During the 20th century, horror films and other mass media popularized the notion of a curse associated with mummies (see Curse of the pharaohs). The 1922 discovery of Tutankhamun's tomb by archaeologist Howard Carter brought mummies into the mainstream.
- One of the earliest appearances was The Jewel of Seven Stars, a horror novel by Bram Stoker first published in 1903 that concerned an archaeologist's plot to revive an ancient Egyptian mummy. This book later served as the basis for the 1971 film Blood from the Mummy's Tomb, the 1980 film The Awakening and the 1997 direct-to-video film Bram Stoker's Legend of the Mummy.
- Films representing such a belief include the 1932 movie The Mummy starring Boris Karloff as Imhotep; four subsequent 1940s' Universal Studios mummy films which featured a mummy named Kharis, and a 1959 Hammer remake of The Mummy's Hand and The Mummy's Tomb, which also featured Kharis. The belief in cursed mummies probably stems in part from the supposed curse on the tomb of Tutankhamun.
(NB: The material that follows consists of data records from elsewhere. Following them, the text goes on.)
Simulation summary

Task: estimate the HSE result for Au_Si in Si (silicon) (charge +1, spin 1, about Cs symmetry, nucleus: Si with 4 Si at 2.34 to 2.36 Å, 3.88 Å from the atom with the most spin, mean of 2 alike) (remark: the ground state is unsure; the isotropic part lacks core polarization).
Answer: principal ²⁹Si hyperfine value (smallest in size) -2.44 MHz, principal ²⁹Si hyperfine value (middle in size) -2.77 MHz and principal ²⁹Si hyperfine value (largest in size) -8.89 MHz

Q: What does HSE give for the (Mg_Si + V_Si) complex in 4H-silicon carbide (4H polytype, charge +1, spin 3/2, on the quasi-cubic site of Si and the quasi-cubic site of Si, about C1 symmetry, nucleus: Si with 4 C at 1.86 to 1.88 Å, 1.86 Å from the atom with the most spin) (remark: a state with opposed spins is lower; the ground state is unsure; the isotropic part lacks core polarization)?
A: The principal ²⁹Si hyperfine value (smallest in size) is 9.43 MHz, the principal ²⁹Si hyperfine value (middle in size) is 10.3 MHz and the principal ²⁹Si hyperfine value (largest in size) is 11.3 MHz.

Q: What does HSE give for the (C_Si + H_i) complex in quartz (silicon dioxide) [P3221] (charge 0, spin 1/2, about C1 symmetry, nucleus: Si with 4 O at 1.60 to 1.61 Å, 2.93 Å from the atom with the most spin) (remark: this charge is never the stable one; the isotropic part lacks core polarization)?
A: The principal ²⁹Si hyperfine value (smallest in size) is -11.9 MHz, the principal ²⁹Si hyperfine value (middle in size) is -12.2 MHz and the principal ²⁹Si hyperfine value (largest in size) is -18.9 MHz.

Q: What does HSE give for the (H_i + O_i) complex in beta-silicon nitride (charge 0, spin 1/2, about C1 symmetry, nucleus: Si with 4 N at 1.72 to 1.76 Å, 2.82 Å from the atom with the most spin) (remark: this charge is never the stable one; the isotropic part lacks core polarization)?
A: The principal ²⁹Si hyperfine value (smallest in size) is 6.05 MHz, the principal ²⁹Si hyperfine value (middle in size) is 8.52 MHz and the principal ²⁹Si hyperfine value (largest in size) is 8.69 MHz.

Task: estimate the HSE result for Cu_Si in Si2N2O (disilicon dinitride oxide) [Cmc21] (charge -2, spin 1/2, about C1 symmetry, nucleus: Si with 1 O at 1.57 Å and 3 N at 1.74 to 1.75 Å, 3.02 Å from the atom with the most spin) (remark: the isotropic part lacks core polarization).
Answer: principal ²⁹Si hyperfine value (smallest in size) -7.40 MHz, principal ²⁹Si hyperfine value (middle in size) -7.99 MHz and principal ²⁹Si hyperfine value (largest in size) -11.6 MHz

- in 1967, the Head of The Mummy gets a Cameo appearance on a Battering ram in The Jungle Book used by Monkeys to charge at Baloo to save Louie.
- In 1979, the American Broadcasting Company aired a TV holiday show, The Halloween That Almost Wasn't, in which a mummy from Egypt (Robert Fitch) arrived at Count Dracula's castle without speaking.
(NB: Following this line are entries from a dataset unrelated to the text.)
DFT results

We ran DFT-PBE on B6Nb2U in #191 and found that its ρ is 9.13 g/cm³, its ΔE vs. competing phases is -68 meV atom⁻¹, its E_coh per atom is 7.17 eV/atom and its N(EF) is 0.52 per eV per atom. When PtS2Ta in #194 is calculated with DFT-r2SCAN, the magnetic moment is 0.00 μB per atom.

First-principles data

crystal  space group  case  theory  result
ZnTi2Ge3(010) surface  Amm2, No. 38  9.1 Å thick layer  DFT (r2SCAN)  E_surf 1.93 J/m²
Cu3Pt3Co  R3m, No. 160  -  DFT (LDA)  DOS within ~0.2 eV of E_F 0.948 states/eV per atom; near-E_F spin polarization -26.94 %; largest local magnetic moment (spin contribution) 1.518 μB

DFT results

Task: estimate the PET-OMAD-S (machine-learned potential) result for the (10-10) surface plane of BaZrO₃ (barium zirconate) [R-3c, no. 167] (6.8-Å-thick slab).
Answer: surface energy 1.3 J/m2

bare W(110) versus amorphous Si2N2O with 1.7 NH2, 3.4 OH and 3.4 NH per nm², initial uptake of tetrakis(dimethylamido)hafnium after the inhibitor aniline (100 Pa; a layer with a one-molecule gap in each cell wherever it stays), precursor supplied at 10 Pa / transition-state theory on rev-vdW-DF2//r2SCAN+rVV10 (no better than guessing on published processes) (remark: this method missed its lab check on sticking probabilities; first steps on ideal surfaces, not a film's selectivity; one patch of a glass that a learned potential made; the slab has a lower form; this approach missed its lab check on selectivity; uptake on W(110) may be too high) / log10 of the uptake rate on W(110) over that on Si2N2O (150 °C) 2.5 / log10 of the uptake rate on W(110) over that on Si2N2O (250 °C) 4.5 / log10 of the uptake rate on W(110) over that on Si2N2O (350 °C) 5.9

- Slapstick comedy trio The Three Stooges humorously exploited the discovery in the short film We Want Our Mummy, in which they explored the tomb of the midget King Rutentuten (and his Queen, Hotsy Totsy). A decade later, they played crooked used chariot salesmen in Mummy's Dummies, in which they ultimately assisted a different King Rootentootin (Vernon Dent) with a toothache.
- Comedy duo Abbott and Costello, as part of their series crossing over with the Universal Monsters, encountered a mummy named Klaris (a parody of Kharis) in 1955's Abbott and Costello Meet the Mummy.
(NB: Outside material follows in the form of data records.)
overlayer of Al₂O₃ on (001)-oriented GaAs terminated by arsenic atoms, Al atom (bonded to 5 O at 1.80 to 2.06 Å; 5.9 Å into the amorphous Al2O3 from the interface) in a stack
functional: HSE06 ΔSCF
remark: atoms' shifts narrowly missed their lab check; one small model of the interface; the frozen core made Al's shifts 12% off in test molecules
core-level shift (CLS) of Al 2p from its mean binding energy at interior sites of the amorphous Al₂O₃: 0.63 eV

a-Al₂O₃ with a surface OH coverage of 7.2 per nm², MoCl5 adsorbed on a full inhibitor layer of aniline (bound by aniline + OH* → C6H6N* + H2O; 4.5 per nm²), less one molecule per cell,, cell footprint 1.11 nm²
functional: transition-state theory on HSE06-D3(BJ)//r2SCAN+rVV10
remark: not checked against measurements; one patch of a glass that a learned potential made; the adsorbed precursor has a lower state, perhaps behind a barrier; the slab has a lower form; with estimated vibrations
kB T² d ln k_des/dT for molecular desorption at 400 °C: 0.60 eV
log10 k_des (k_des in s⁻¹) for desorption of the intact molecule at 250 °C: 10.7
log10 k_des (k_des in s⁻¹) for desorption of the intact molecule at 400 °C: 12.1
log10 k_des (k_des in s⁻¹) for desorption of the intact molecule at 550 °C: 12.9

hydrogen interstitial defect in a-Ga-Zn-O, Ga/Zn = 1/2, charge: +1, geometry: hydroxyl, O–Ga: 1.88 Å, O–Zn: 1.99 Å, H to next O: 1.73 Å
functional: r2SCAN
remark: a learned potential made the glass; this method's wavenumbers just missed their lab check
ν_O-H (harmonic): 3245 1/cm
O–H distance: 0.989 Å
Bader charge of H: 0.62 e

a (001) superlattice of anatase TiO2 and GeO2, 3 and 1 cation planes in turn, stress-free, space group P-4m2, the ideal anatase cell's axes a ≤ b, single domain at 0 K and fixed strain
functional: PBEsol
remark: the same calculation in r2SCAN+rVV10 missed its lab check
secant permittivity along the layer normal between ±1 MV/cm: 18.2
out-of-plane polarisation induced by a field of 1 MV/cm: 1.52 μC/cm2
stored energy density U at 1 MV/cm along the stacking direction: 0.77 J/cm³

- A Mummy was featured in the film Mad Monster Party?. He does not speak and is among the monsters invited to Baron Boris von Frankenstein's castle on the Isle of Evil. The Mummy's sarcophagus was carried to Baron Frankenstein's castle by the Hunchback of Notre Dame. In one scene, the Mummy dances with the Monster's Mate to "Do the Mummy" by Little Tibia and the Fibias.
- A Mummy was featured in Mad Mad Mad Monsters, voiced by Allen Swift. He is among the monsters invited by Baron Henry von Frankenstein to attend the wedding of the Frankenstein Monster and his Bride at the Transylvania Astoria Hotel on Friday the 13th.
- The Disney Channel film Under Wraps featured a mummy that was named Harold (performed by Bill Fagerbakke).
- The Halloweentown franchise featured different mummies.
- A new Hollywood series of films featuring an immortal undead High Priest began with The Mummy in 1999. The film was a box-office success and was followed by two sequels, The Mummy Returns in 2001 and The Mummy: Tomb of the Dragon Emperor in 2008. The first two movies featured the mummy of Imhotep (portrayed by Arnold Vosloo) and the third movie featured the mummy of Emperor Han (portrayed by Jet Li).
- The Night at the Museum franchise featured some mummies. Unlike in most portrayals of mummies, the magic is so thorough that the mummies are restored to full life-like appearance, as opposed to simple reanimation:
- The Hotel Transylvania franchise features Murray the Mummy (voiced by CeeLo Green in the first movie, Keegan-Michael Key in the second movie) as one of the main characters. In addition, there was also a female mummy that made background cameos.
- The 2017 film The Mummy features the mummy of Ahmanet (portrayed by Sofia Boutella).